**Task goal**
Answer these questions from the Form 8-A registration below.
1. In which state is Investment Managers Series Trust III incorporated or organized?
2. On which exchange are the shares of FPA Global Allocation ETF to be registered?
3. What file number is given for the registration statement or offering statement to which the form relates?

**Passage for review**
──────────────────────────────

SECURITIES AND EXCHANGE COMMISSION

Washington, D.C.

20549

 

FORM 8-A

 

FOR REGISTRATION OF CERTAIN CLASSES OF SECURITIES

PURSUANT TO SECTION 12(b) OR (g) OF THE

SECURITIES EXCHANGE ACT OF 1934

 

INVESTMENT MANAGERS SERIES TRUST III
(Exact name of registrant as specified in its charter)
   
Delaware See below
(State or other jurisdiction of
incorporation or organization)
(I.R.S. Employer Identification No.)
   

235 W. Galena Street

Milwaukee, WI

 

53212

(Address of principal executive offices) (Zip Code)

 

Securities to be registered pursuant to Section 12(b) of the Act:

 

Title of each class to be so registered   Name of each exchange on which each
class is to be registered
  I.R.S. Employer Identification No.
Shares of beneficial interest, no  par value per share of FPA Global Allocation ETF   CBOE BZX Exchange Inc.   42-1970536

 

If this form relates to the registration of a class of securities pursuant to Section 12(b) of the Exchange Act and is effective pursuant to General Instruction A.(c) or (e), check the following box. ☒

 

If this form relates to the registration of a class of securities pursuant to Section 12(g) of the Exchange Act and is effective pursuant to General Instruction A.(d) or (e), check the following box. ☐

 

If this form relates to the registration of a class of securities concurrently with a Regulation A offering, check the following box. ☐

 

Securities Act registration statement or Regulation A offering statement file number to which this form relates:

 

033-79858

 

Securities to be registered pursuant to Section 12(g) of the Act:

 

None

 

 

 

 

Item 1. Description of Registrant’s Securities to be Registered.

──────────────────────────────

**Exercise data**
Formula & Functional & Remark & Result \\
\hline
InxGa1−xAs (x = 0.625)/In0.125Al0.0625Ga0.8125As0.5Sb0.5 heterojunction (substrate: InP(001)) & ML-HSE06 with spin–orbit coupling & this method failed a lab check & valence-band edge of In0.625Ga0.375As above that of In0.125Al0.0625Ga0.8125As0.5Sb0.5 -0.37 eV \\
AlSb/InxAl1−xP (x = 0.5625) heterojunction (substrate: AlAs0.375Sb0.625(001)) & ML-HSE06 with spin–orbit coupling & this method failed a lab check & valence-band edge of AlSb above that of In0.5625Al0.4375P 0.79 eV \\
AlP/GaAs1−xSbx (x = 0.5) heterojunction (substrate: GaP(110)) & ML-HSE06 with spin–orbit coupling & this method failed a lab check & valence-band edge of AlP above that of GaAs0.5Sb0.5 -1.97 eV \\
Cd0.0625Mg0.9375Se0.5Te0.5/In0.4375Al0.5625Sb on GaSb(001) & ML-HSE06 with spin–orbit coupling & this method failed a lab check & valence-band edge of Cd0.0625Mg0.9375Se0.5Te0.5 above that of In0.4375Al0.5625Sb -1.64 eV \\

ML-r2SCAN+rVV10 predicts that Ge4H14F2N2O10P2U2 (space group #2) has an energy of formation of -1.43 eV/atom.
ML-r2SCAN+rVV10 with HSE06 band edges predicts that hexagonal Zn (10-10) deposited on cubic InSb (100) (remark: this method failed a lab check) has an electron barrier of -0.04 eV.
ML-HSE06 gives Si(Ga) in monoclinic Ga2CaO4 (remark: further charges may be stable) a transition level above valence band (+1/0) of 4.98 eV.
ML-r²SCAN gives AlZn2La5 (space group #140) an estimated band gap of 0.00 eV.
ML estimates (not calculations).

## single-layer Sb2Te3/Td-MoTe2 interface
ML-r2SCAN+rVV10 results
Wad (unrelaxed): 0.27 J m⁻²

## single-layer ZrNCl/ZrSiTe interface
ML-r2SCAN+rVV10 results
Wad (unrelaxed): 0.22 J m⁻²

## single-layer ZrNCl/Re(0001) interface
ML-r2SCAN+rVV10 results
Wad (unrelaxed): 0.45 J m⁻²

## single-layer ZrS2/ZrSiSe interface
ML-r2SCAN+rVV10 results
Wad (unrelaxed): 0.26 J m⁻²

──────────────────────────────

**Reply**
1. Delaware
2. CBOE BZX Exchange Inc.
3. 033-79858